Mortgages for Hispanics, meanwhile, jumped 42% last year, to 129,695. Loans to whites rose by a more modest 15.7%, to 2.2 million.

"It sounds like increasing numbers of minorities are able to get loans, which is a very positive development," said Allen Fishbein, general counsel to the Center for Community Change.

Regulators also were upbeat.

"The data suggest that the affordable home loan programs that mortgage originators have initiated in recent years ... may be having an impact," the Federal Financial Institutions Examination Council said in releasing the numbers. The data were gathered under authority of the Home Mortgage Disclosure Act.

The increases in minority lending were especially strong in low-income neighborhoods. Conventional home loans written for low-income blacks and Hispanics jumped 62.8% and 67.9%, respectively, the regulators said.

The increases came after several years of heavy criticism of mortgage lending practices in minority and other low-income neighborhoods. Charges of discrimination heated up in 1991 when the government began disclosing racial patterns in mortgage lending by banks, thrifts, and mortgage companies.

Despite the improvement, lenders continued to reject minority applicants at much higher rates than they did whites, though the disparity narrowed somewhat.

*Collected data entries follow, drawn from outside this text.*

# Output of a DFT surrogate for real and hypothetical materials

formula	symmetry	system	functional	remark	result
MgF<sub>2</sub> (100) (P4<sub>2</sub>/mnm) deposited on Ca<sub>2</sub>SnO<sub>4</sub> (101) (Pbam), fit 2	-	-	ML-r²SCAN+rVV10	this method failed a lab check	work of separation 0.94 J m-2
monoclinic Gd<sub>6</sub>CuNi<sub>9</sub>IrPd<sub>3</sub>	P2/m	-	ML-r2SCAN	-	bulk modulus 125 GPa
orthorhombic LaPa<sub>3</sub>BeN<sub>5</sub>	Cmcm	(0 2 1) face	ML-r2SCAN	-	work function Φ 2.56 eV
tetragonal Li<sub>2</sub>PbTeO<sub>6</sub>	I-4m2	-	ML-r²SCAN+rVV10	-	CBM effective mass 0.43 m₀
hexagonal LaPt<sub>2</sub>	P6<sub>3</sub>/mmc	platinum–lanthanum anti-site defect pair, charge: 0	ML-r2SCAN	-	close anti-site pair energy 3.86 eV
Ga (010)–1L-α-In<sub>2</sub>Se<sub>3</sub> (tetrahedral In down) interface	-	-	ML-r²SCAN+rVV10 with HSE06 band edges	this method failed a lab check	Φ<sub>Bn</sub> 0.32 eV
monoclinic Mn<sub>7</sub>Pb<sub>3</sub>O<sub>20</sub>	Cm	-	ML-r2SCAN	-	estimated band gap 1.37 eV
β-AlGaO<sub>3</sub>–β-(In<sub>x</sub>Ga<sub>1−x</sub>)<sub>2</sub>O<sub>3</sub> (x = 0.125) heterointerface, (010) orientation, at the in-plane lattice constant of β-Al<sub>0.25</sub>Ga<sub>1.75</sub>O<sub>3</sub>	-	-	an ML model of a dielectric-dependent hybrid with spin–orbit coupling	this method failed a lab check	E<sub>v</sub>(β-AlGaO<sub>3</sub>) - E<sub>v</sub>(β-In<sub>0.25</sub>Ga<sub>1.75</sub>O<sub>3</sub>) 0.02 eV
Pm-3m LaMg(110) on Amm2 KNbO3(010)	-	-	ML-r²SCAN+rVV10	this method failed a lab check	work of separation 2.43 J m-2
tetragonal CoPt<sub>9</sub>Mo<sub>2</sub>	P4/mmm	-	ML-r2SCAN	-	estimated band gap 0.00 eV
amorphous Te52Sb17Se31	-	-	ML-r2SCAN	a learned potential made the glass	static dielectric constant ε<sub>0</sub> 34.8
rhombohedral K<sub>3</sub>Pt<sub>10</sub>Si<sub>5</sub>	R32	-	ML-r2SCAN	-	G 38.8 GPa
Approximate values from a learned model for known or invented materials:

Task: estimate the ML-r²SCAN result for MgNi4Pd6Rh3 in P21.
Answer: plasma frequency 3.85 eV

Q: What does ML-r²SCAN, quasi-harmonic to first order give for Nb$_{3}$CuC$_{2}$ in P6$_{3}$/mmc?
A: The mean linear thermal expansion coefficient at 300 K from r2SCAN is 6.6 ×10⁻⁶ K⁻¹.

Q: What does ML-r²SCAN give for the (0001) surface of CaCO3·H2O in P31?
A: The CH$_{3}$ adsorption energy (r2SCAN) is 1.64 eV.

Q: What does ML-r²SCAN give for Ti$_{2}$Mn$_{9}$Nb$_{4}$CoRu$_{2}$ in Cmmm?
A: The plasma frequency is 2.80 eV.

Q: What does ML-r²SCAN+U give for Bi2NiGeO6 in P21/c?
A: The K$_{0}$ is 172 GPa.

Q: What does ML-r²SCAN+rVV10 give for a-Ti$_{0.75}$Zr$_{0.25}$O$_{2}$ (remark: a learned potential made the glass)?
A: The formation energy per atom (E$_{form}$) is -3.40 eV per atom.

Q: What does ML-HSE06+D3 give for GeSn$_{11}$C$_{12}$ in R3m?
A: The estimated energy band gap is 1.45 eV.

Q: What does ML-r²SCAN give for terbium on top of aluminum arsenide (110)?
A: The γ$_{int}$ is -2.29 J m-2.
Approximate values from a learned model for materials that may not exist (not calculations).

TiB on AlGaN2(000-1) | ML-r²SCAN | specific interfacial energy: -0.24 J m⁻²
Ge2 O9 Tl6 Zr1 [P-1] | ML-r²SCAN (remark: without LO-TO splitting) | highest phonon wavenumber at q = 0 (without LO–TO splitting): 789 cm⁻¹
Mn4 U1 Zr3 [I2_12_12_1] | ML-r²SCAN | bulk modulus: 73 GPa
ordered Sr1.75Ca0.25SiAu3 [P-3] | ML-r²SCAN | ħω_p: 2.59 eV
Cs2Tl2TiO4 [P-1] | ML-r²SCAN | high-frequency dielectric constant ε_∞: 3.96
Ag2 O9 Pb1 Y2 [Pm] | ML-HSE | high-frequency dielectric constant ε_∞: 5.92
film of Cu(001) on Bi2O3(−101) | ML-r2SCAN+rVV10 with HSE06 band edges | φ_Bn: 1.40 eV
Ga0.125In0.875As/Cd0.625Mg0.375S0.6875Se0.25Te0.0625 heterostructure, (001) orientation, at the in-plane lattice constant of InP | ML-HSE06 with spin–orbit coupling (remark: this method failed a lab check) | conduction-band offset (Cd0.625Mg0.375S0.6875Se0.25Te0.0625 minus In0.875Ga0.125As): 0.57 eV
Ca1 Gd3 Pd8 Tb4(103) surface [I4mm] | ML-r²SCAN | electron work function: 3.12 eV
CaZr2GaB [Imma], (001) surface | ML-r²SCAN | electron work function: 2.70 eV
Al1 Mg5 Ni2 O9 Y3 [Amm2] | ML-r2SCAN+U | heat of formation: -2.80 eV per atom
RhSn2/Ga2AsSb(001) interface | ML-r2SCAN with HSE06 band edges (remark: this method failed a lab check) | φ_Bn: 0.18 eV
β-Ga1.5Al0.5O3/β-AlGa0.5In0.5O3 heterostructure, (010) orientation, at the in-plane lattice constant of β-Al1.5Ga0.5O3 | an ML model of a dielectric-dependent hybrid with spin–orbit coupling (remark: this method failed a lab check) | conduction-band offset (β-AlIn0.5Ga0.5O3 minus β-Al0.5Ga1.5O3): -0.62 eV
B1 Cs2 In1 Te5 [R3m] | ML-r2SCAN+rVV10 (remark: without LO-TO splitting) | highest phonon wavenumber at q = 0 (without LO–TO splitting): 571 cm⁻¹
film of MgBr2(0001) [P-3m1] on Al(100) [Fm-3m] | ML-r2SCAN+rVV10 (remark: this method failed a lab check) | work of separation per unit area: 0.25 J m⁻²
Immm Ti3B4(001) on Im-3m Mo(110), fit 3 | ML-r2SCAN+rVV10 (remark: this method failed a lab check) | work of separation per unit area: 3.96 J m⁻²
amorphous Sc64Si36 oxynitride with 33% N | ML-r²SCAN (remark: a learned potential made the glass) | estimated band gap including tail states: 3.09 eV
RbH(100) [Fm-3m] covered by NaCl(100) [Fm-3m] | ML-r2SCAN+rVV10 with HSE06 band edges | valence-band offset (NaCl minus RbH): -2.38 eV
amorphous Ge8As16Se76 | ML-r2SCAN+D3 (remark: a learned potential made the glass) | ΔE_form: -0.03 eV per atom
amorphous Mg62Al38 oxide | ML-r2SCAN with HSE06's shift (remark: a learned potential made the glass; this method failed a lab check) | estimated Tauc gap: 4.60 eV
amorphous Si0.62Nb0.38O1.05N0.76 | ML-r²SCAN (remark: a learned potential made the glass) | DC dielectric constant: 11.8
Sm1 Tl1 [Pm-3m] | ML-r²SCAN | ρ(300 K): 39.1 uOhm cm
GaSb0.125As0.875/Ga0.5625In0.4375As heterostructure, (001) orientation, at the in-plane lattice constant of GaAs | ML-HSE06 with spin–orbit coupling (remark: this method failed a lab check) | valence-band offset (GaAs0.875Sb0.125 minus In0.4375Ga0.5625As): 0.05 eV
Ta on ZnO(000-1) | ML-r2SCAN with HSE06 band edges (remark: this method failed a lab check) | φ_Bn: 0.03 eV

{"formula": "Si(110) [Fd-3m] on a ZnSb2O6(100) [P42/mnm] substrate", "xc": "ML-r²SCAN+rVV10", "interfacial dipole [eV]": -1.2}
{"formula": "YTaO4(001) [P2/c] on a WS2(0001) [P63/mmc] substrate", "xc": "ML-r²SCAN+rVV10", "interfacial dipole [eV]": 0.1}
{"formula": "PbS(100) [Fm-3m] on a Ca3Ti2O7(100) [Cmc21] substrate", "xc": "ML-r²SCAN+rVV10", "interfacial dipole [eV]": 1.5}
{"formula": "ZrSiO4(100) [I41/amd] on a TaRuSb(110) [F-43m] substrate", "xc": "ML-r²SCAN+rVV10", "interfacial dipole [eV]": -0.1}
Within ML-HSE, Br7 Ca2 Cs3 (101) in I4/mmm, tetragonal (from the bulk band edges) is found to have a VBM depth below vacuum of 6.90 eV.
monoclinic Ge3Ho6S9Se5Si in P21/c
functional: ML-r²SCAN
formation enthalpy: -1.61 eV/atom

ScNiBi(110)/AlSb(110), fit 2
functional: ML-r²SCAN+rVV10
remark: this method failed a lab check
work of separation (WoS): 1.89 J m⁻²

orthorhombic MnNbPt in Ama2
functional: ML-r²SCAN
ω_p: 2.12 eV

film of Nb3Pt on Ge(001)
functional: ML-r²SCAN with HSE06 band edges
remark: this method failed a lab check
Φ_Bn: 0.51 eV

Neural-network predictions for known or invented materials.

ML-r2SCAN with HSE06 band edges predicts that interstitial O in ScTaO4 (space group P2/c) (in the growth that favours it most) (remark: further charges may be stable) has a formation energy with Fermi level at valence band top (charge +2) of 1.01 eV. ML-r2SCAN with HSE06 band edges predicts that V on Mg's site in AlMg2NbN4 (space group Pmn21) (in the growth that favours it most) (remark: further charges may be stable) has a formation energy with Fermi level at valence band top (charge +2) of -2.99 eV. ML-r2SCAN with HSE06 band edges predicts that S-site P (PS) in monoclinic Y2S3 (space group C2/m, No. 12) (in the growth that favours it most) (remark: further charges may be stable) has a formation energy with Fermi level at valence band top (charge +2) of 0.30 eV. ML-r2SCAN+rVV10 with HSE06 band edges gives Mg on the Te site (MgTe) in monoclinic Lu3Mg2GaTe8 (space group Pm, No. 6) (in the growth that favours it most) (remark: further charges may be stable) a formation energy with Fermi level at valence band top (charge +2) of 1.31 eV.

Output of a DFT surrogate for materials that may not exist (not calculations)

ML-r²SCAN run on ScPS (P4/nmm) finished: reflectivity at 650 nm = 44.8 %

1. NaCl2 (space group #88), (114) facet: ML-r2SCAN+rVV10 γ_surf 0.26 J m⁻²
2. Ti4MnRu3 (space group Im-3m), (100) surface: ML-DFT-r2SCAN γ_surf 2.73 J m⁻²
3. Mg2Ag5In (space group #55), (121) facet: ML-DFT-r2SCAN γ_surf 0.84 J m⁻²
4. BaCdSe2 (space group #166), (10-11) facet: ML-r2SCAN+rVV10 γ_surf 0.48 J m⁻²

## Mg4ZrTi3O12 [I4mm, no. 107], interchange of one Ti atom and one Zr atom, charge: 0
ML-DFT (r2SCAN) results
total energy change on exchanging the positions of two nearby atoms: -0.4 eV

## IrWS5 [P-3]
ML-r2SCAN+rVV10 results
formation energy from the elements: -0.5 eV atom⁻¹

According to ML-DFT (r2SCAN), a (0 0 1) slab of KAgTa₂C₄O₁₄ [P2₁, monoclinic] has an ionization potential (IP) of 6.53 eV. At the ML-r2SCAN with HSE06's shift level, melt-quenched amorphous silicon titanium oxide (Si₀.₆₉Ti₀.₃₁O₂) (remark: a learned potential made the glass; this method failed a lab check) shows a predicted E_Tauc of 4.82 eV. According to ML-hybrid DFT (HSE06), Rb₃YSc₂Te₆ [C2/m, monoclinic] has a predicted VBM–CBM gap of 1.76 eV. According to an ML model of a learned potential, amorphous As74La26 oxide has a dens. of 4.36 g/cm^3. At the ML-DFT (r2SCAN) level, the (001) surface of CsLaNi4Si4 [P4/nmm] shows a surface energy σ of 0.24 J m⁻². According to an ML model of a dielectric-dependent hybrid with spin–orbit coupling, the KNbO₃–AgTa₀.₂₅Sb₀.₇₅O₃ heterointerface, strained to CaZrO₃ (001) (remark: this method failed a lab check) has a CBM of AgTa₀.₂₅Sb₀.₇₅O₃ relative to KNbO₃ of -0.41 eV. According to ML-DFT (r2SCAN), melt-quenched amorphous SiAlPMgOx (Si:Al:P:Mg = 73:18:6:3) (remark: a learned potential made the glass) has a total dielectric constant (electronic + ionic) of 4.33. According to ML-r2SCAN+rVV10 with HSE06 band edges, orthorhombic ScAlN₂ (110) [wurtzite (10-10)]/orthorhombic RuGa₂ (001) has a VBM of ScAlN₂ relative to RuGa₂ of -2.45 eV. According to ML-r2SCAN+rVV10, B₂₀H₂₈Ag₂N₄O₁₀S₂ [P1̄, triclinic] has a CBM effective mass of 4.7 m_0. At the ML-r2SCAN+U level, GeV2O7 [P-3m1] shows a compression modulus of 61 GPa. According to ML-DFT (r2SCAN), YTe₂At₃Rh [C2/c, monoclinic] has a hole mass of 1.19 m_0. According to ML-DFT (r2SCAN), the (100) surface of Sr3PtZn3 [Imm2] has a WF of 2.82 eV. At the ML-DFT (r2SCAN) level, La₂Si₃Ge₉Pt₈ [R3m, rhombohedral] shows a bare plasma frequency ωpl of 3.51 eV. At the ML-r2SCAN+U level, BeInAsO₄ [Pnma, orthorhombic] shows a shear modulus of 42.5 GPa. According to ML-hybrid DFT (HSE06), a Mg dopant on an In site in InAl₃N₄ [Cm, monoclinic] (remark: further charges may be stable) has an acceptor ionization energy (0/−1) of 0.51 eV. At the ML-DFT (r2SCAN) level, a (0 0 1) slab of YIr₂C [I4₁/amd, tetragonal] shows a WF of 4.01 eV.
At the ML-r2SCAN+rVV10 level, TeSeO in P-1 shows a predicted minimum direct band gap of 1.32 eV. At the ML-r2SCAN+rVV10 level, C19H12BrN in P-1 shows a predicted minimum direct band gap of 2.55 eV. According to ML-r2SCAN+U, CuEu2H4O12W2 in P2_1/c, #14 has a predicted minimum direct band gap of 0.75 eV. At the ML-r2SCAN+rVV10 level, Zr5Se2S8 in C2/m shows a predicted minimum direct band gap of 0.98 eV. At the ML-r2SCANh level, zinc silicon diphosphide in I-42d, #122 shows a predicted minimum direct band gap of 2.02 eV. According to ML-HSE06, O8Sr6Th in Fm-3m, #225 has a predicted minimum direct band gap of 5.07 eV. According to ML-HSE06+D3, Mg2CdSiSe4 in F-43m has a predicted minimum direct band gap of 2.04 eV. According to ML-r2SCAN+rVV10, In2Mg3S6 in C2, #5 has a predicted minimum direct band gap of 2.59 eV. At the ML-r2SCAN level, F4NiPb in Cmc2_1, #36 shows a predicted minimum direct band gap of 4.05 eV. According to ML-HSE06, CaLi2S2 in P-3m1, #164 has a predicted minimum direct band gap of 4.87 eV. According to ML-HSE06, Ba4BrSbSe2 in I4/mmm, #139 has a predicted minimum direct band gap of 1.19 eV. At the ML-r2SCAN level, Ag16Al8Ga7S32V in I-4, #82 shows a predicted minimum direct band gap of 0.88 eV. According to ML-r2SCAN, Tl2Hg11Cd4Te16 in Cm has a predicted minimum direct band gap of 0.39 eV. At the ML-r2SCAN+rVV10 level, Rb2S3SeY2 in P3m1, #156 shows a predicted minimum direct band gap of 3.01 eV. At the ML-HSEsol level, AsO3Tl in Pnma, #62 shows a predicted minimum direct band gap of 3.90 eV. According to ML-r2SCAN, Ba3H18NiSr4 in I222, #23 has a predicted minimum direct band gap of 1.97 eV.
Estimates, from a fitted model

# ML-estimated polycrystalline shear modulus [GPa]; ML-estimated volume per atom [Å^3]; ML-estimated bulk modulus [GPa]
NbSY = 56, 19.66, 120
Ca2ZnSb2 = 24.6, 28.0, 43
Se0.58Te0.42 = 13.9, 28.9, 18
Ba4S10Ti3 = 27.1, 24.1, 59
F4LiNd = 34.2, 12.46, 78
S4SiZn2 = 28.1, 20.4, 60
KSrGaS3 (space group Pnma) = 17.7, 26.1, 32
Br4K2MoO14 = 12.7, 16.03, 21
Properties predicted by machine learning for known or invented materials (not simulated directly)

With ML-r2SCAN, we obtain for hexagonal PtInCu [No. 191] a predicted band gap of 0.0 eV.
With ML-r2SCAN, we obtain for tetragonal SnNbMn [No. 107] a predicted band gap of 0.0 eV.
With ML-r2SCAN, we obtain for triclinic Sc$_7$AuS$_5$ [No. 2] a predicted band gap of 0.0 eV.
Calculations on BaAu2AlSn [P4/nmm] with ML-r2SCAN yield a predicted band gap of 0.0 eV.
Calculations on rhombohedral Ba$_3$InRhO$_6$ [No. 167] with ML-r2SCAN yield a predicted band gap of 2.1 eV.
With ML-r2SCAN, we obtain for hexagonal Ti$_2$Ni$_3$Zn [No. 194] a predicted band gap of 0.0 eV.
Calculations on monoclinic PbY$_2$Si$_2$Se$_8$ [No. 9] with ML-r2SCAN+rVV10 yield a predicted band gap of 2.2 eV.
With ML-r2SCAN+rVV10, we obtain for triclinic C$_{20}$H$_{17}$Te$_5$P$_2$O$_2$ [No. 1] a predicted band gap of 0.4 eV.
With ML-r2SCAN, we obtain for LaLuRh2Cu4 [I4/mcm] a predicted band gap of 0.0 eV.
With ML-r2SCAN, we obtain for triclinic Y$_2$Mg$_4$Sc$_3$Ag$_6$ [No. 2] a predicted band gap of 0.0 eV.
Calculations on orthorhombic KCs$_3$Ni$_8$Co$_4$O$_{16}$ [No. 65] with ML-r2SCAN+U+rVV10 yield a predicted band gap of 1.5 eV.
With ML-r2SCAN, we obtain for tetragonal MgZr$_2$Sn [No. 139] a predicted band gap of 0.0 eV.
With ML-r2SCAN, we obtain for rhombohedral Ti$_3$Zn$_6$Ir$_5$Pt$_{10}$ [No. 160] a predicted band gap of 0.0 eV.
With ML-r2SCAN+rVV10, we obtain for monoclinic Ag$_2$Bi$_2$O$_3$ [No. 6] a predicted band gap of 0.0 eV.
Calculations on tetragonal Cs$_2$MoBrCl$_5$ [No. 107] with ML-r2SCAN+U+rVV10 yield a predicted band gap of 1.2 eV.
With ML-r2SCANh, we obtain for CsRb(BH4)2 [R-3m] a predicted band gap of 7.0 eV.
Estimates from a network trained on simulations for real and hypothetical materials (not simulated directly):

Calculations on glassy Ge35Se4Si10Te51 with ML-r2SCAN meta-GGA (remark: a learned potential made the glass) yield a static dielectric constant of 22. Calculations on AgAuP3 (C2/m) with ML-r2SCAN meta-GGA yield a mean electron mass of 0.24 m_e. Calculations on PbZn(BO3)2 (P21/c) with ML-HSE06 hybrid DFT yield an estimated band gap of 2.6 eV. With ML-r2SCAN meta-GGA, we obtain for amorphous C63B37 at 3.013 g/cm³ (remark: a learned potential made the glass) a static dielectric constant of 15. With ML-r2SCAN meta-GGA, we obtain for Rb2HfGa6Ru3O24 (P-1) a mean lattice thermal conductivity with one isotope of each element at 300 K by the Boltzmann equation in r2SCAN of 2.1 W/(m K). With ML-r2SCAN+rVV10 with HSE06 band edges, we obtain for N on the Te site in Cu2CdGeTeSe3 (Cm) (remark: further charges may be stable) a transition level above valence band (0/-1) of 0.0 eV. Calculations on a (100) slab of Al3AsP2 (Imm2) with ML-r2SCAN meta-GGA yield an ionization energy of 5.9 eV. With ML-r2SCAN meta-GGA, we obtain for BP3O9 (Cc) an electronic permittivity of 2.5. Calculations on a (103) slab of HfV2C2 (Immm) with ML-DFT (PBEsol) yield a work function of 4.1 eV. With ML-r2SCANh, we obtain for Ba4Mo3S7 (Fm-3m) a static permittivity of 12. Calculations on amorphous Al78Ba11Ti9Ni2 oxide with ML-r2SCAN meta-GGA (remark: a learned potential made the glass) yield a static dielectric constant of 10. Calculations on the In0.5625Ga0.4375P0.25Sb0.75/In0.5Al0.5As0.5Sb0.5 heterojunction grown on GaSb(001) with ML-HSE06 with spin–orbit coupling (remark: this method failed a lab check) yield a hole barrier from the first layer into the second of 0.4 eV.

## amorphous Si60Y20Ta20 oxynitride with 36% N
ML-DFT (r2SCAN) results
remark: a learned potential made the glass
formation energy: -2.35 eV/atom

Properties predicted by machine learning (not first-principles results)

Calculations on HgCr2Te2 in P-4m2 with ML-r2SCAN yield a Young's modulus of 29 GPa.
# Approximate values from a learned model for materials that may not exist (not simulated directly)

[ML-r²SCAN+D4] Bi3S6Sm (space group Cm) (remark: 4f levels left out): estimated bandgap energy = 1.6 eV
[ML-r²SCAN] AlSr (space group Pm-3m): K0 = 32 GPa
[ML-r²SCAN] TcBTeO8 (space group C2221), at 300 K: κ_lat without phonon-isotope scattering = 4 W/(m K)
[ML-r²SCAN] Al9Au2Co3 (space group Cmcm), pair of Al_Co and Co_Al antisite defects, charge: 0: formation energy of a pair of neighbouring anti-site defects = 1.6 eV
[ML-r²SCAN+rVV10] BiCuS2 (space group P21/c), (100) slab: surface energy per unit area = 0.4 J m⁻²
[ML-r²SCAN] As2Mg2O8Sr (space group R-3): valence-band hole effective mass = 4 m_e
[an ML model of the study of a defect (r²SCAN+rVV10, against HSE06's band edges)] AgCd2GaTe4 (space group I-42m), interstitial Cl atom (Cl_i) (remark: further charges may be stable): ΔHf of the defect at EF = E_VBM + Eg/2 in its most favorable growth limit = 1.9 eV
[ML-r²SCAN] Al4SeTe5 (space group Pmmn), (111) surface: surface energy per unit area = 0.3 J m⁻²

Lu-In-B-O glass (cation ratio Lu:In:B = 41:37:22); ML-DFT (r2SCAN) (remark: a learned potential made the glass); static dielectric constant: 14
β-Ga2O3/β-Al1.25In0.5Ga0.25O3 on β-Al1.5Ga0.5O3(−201); an ML model of a dielectric-dependent hybrid + spin-orbit coupling (remark: this method failed a lab check); electron barrier from the first layer into the second: 0.5 eV
CdTa on amorphous Al2O3; ML-DFT (r2SCAN) (remark: a learned potential made the glass; this method failed a lab check); effective work function: 3.8 eV
cubic Al1 Re2 Ta1(331) surface (space group Fm-3m, no. 225); ML-DFT (r2SCAN); work function: 4.6 eV
InP/Hg<sub>0.0625</sub>Cd<sub>0.8125</sub>Mg<sub>0.125</sub>S<sub>0.8125</sub>Se<sub>0.1875</sub> heterostructure, coherently strained to (110)-oriented GaSb; ML-HSE06 + spin-orbit coupling (remark: this method failed a lab check); electron barrier from the first layer into the second: 0.0 eV
triclinic B2 Fe1 O6 Sn1 (space group P-1, no. 2); ML-r²SCAN+U (remark: without LO-TO splitting); highest zone-center phonon frequency: 1265 cm-1
monoclinic As1 Ge3 Se6 (space group P2<sub>1</sub>/m, no. 11); ML-hybrid DFT (HSE06); predicted band gap: 0.0 eV
tetragonal Ag2 Au6 Zn19 (space group P-4m2, no. 115); ML-DFT (r2SCAN); plasma frequency: 6.5 eV
tetragonal Fe4 Ti3 V1 (space group P4/mmm, no. 123); ML-DFT (r2SCAN); shear modulus: 81 GPa
GeS(001)/Ca<sub>2</sub>AsI(0001) heterojunction; ML-r²SCAN+rVV10 with HSE06 band edges; valence offset (film less substrate): 0.0 eV
triclinic Bi2 Cs4 O5 (space group P1, no. 1); ML-r²SCAN+rVV10; shear modulus: 9 GPa
SrSnO<sub>3</sub>/CaZrO<sub>3</sub> heterostructure, coherently strained to (001)-oriented NdScO<sub>3</sub>; an ML model of a dielectric-dependent hybrid + spin-orbit coupling (remark: this method failed a lab check); electron barrier from the first layer into the second: 2.0 eV
CaAu4Sn2 (space group P42/mnm), (101) surface; ML-DFT (r2SCAN); surface energy: 0.7 J/m2
monoclinic Au1 Mo7 Se16 (space group Cm, no. 8); ML-r²SCAN+rVV10; predicted band gap: 0.0 eV
rhombohedral Ni1 O6 Os2(2-1-13) surface (space group R3, no. 146), from the bulk band edges; ML-r²SCAN+U; ionization energy: 6.4 eV
aluminum magnesium oxide glass (Al<sub>0.67</sub>Mg<sub>0.33</sub>O<sub>1.335</sub>); ML-hybrid DFT (HSE06) (remark: a learned potential made the glass); predicted gap with tail states: 4.9 eV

Crystal; Functional; Remark; Electron barrier height [eV]
Ti3Au/ZnO(10-10) stack; ML-r2SCAN with HSE06 band edges; this method failed a lab check; -0.27
Sc3CoC4 on GaAs(110); ML-r2SCAN with HSE06 band edges; this method failed a lab check; 0.45
Y5Sn3/Ge(001) stack; ML-r2SCAN with HSE06 band edges; this method failed a lab check; 0.30
Be5Au/H-terminated diamond(001) stack; ML-r2SCAN with HSE06 band edges; this method failed a lab check; 4.91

According to ML-DFT (r2SCAN), Hg3In10Ir4Pd (space group P4/mbm, no. 127) has a phonon-limited resistivity at 300 K of 41.3 μΩ cm.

Estimates, from a fitted model

Here we consider CdIn₈Se₁₃, which has an ML-estimated bandgap of 2.1 eV.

The data show that 33.4% of black applicants for mortgages were rejected last year, versus 16.4% of white applicants.

On the whole, however, housing activists and bankers cheered the new data.

The increased lending to minorities "is definitely an indication that we are headed (on the) right course," said John Taylor, president of the National Community Reinvestment Coalition.

"It reflects the efforts banks have undertaken to reach out to their entire communities," added James McLaughlin, director of regulatory affairs at the American Bankers Association. "It really shows that our efforts have been successful."

Catherine Bessant, vice president and Community Reinvestment Act leader at NationsBank Corp., said the data bode well for further industry inroads into low-income communities.

"When we target a market in such a focused way and when we see results that have outpaced the market, that definitely spells continued momentum and continued success," she said.

Some community group leaders sought to put a political twist on the numbers. Mr. Taylor, for example, said the data prove that "CRA is working."

"That makes it even more (incredible) that Congress would consider moving us off this course," he said, referring to efforts to repeal parts of CRA.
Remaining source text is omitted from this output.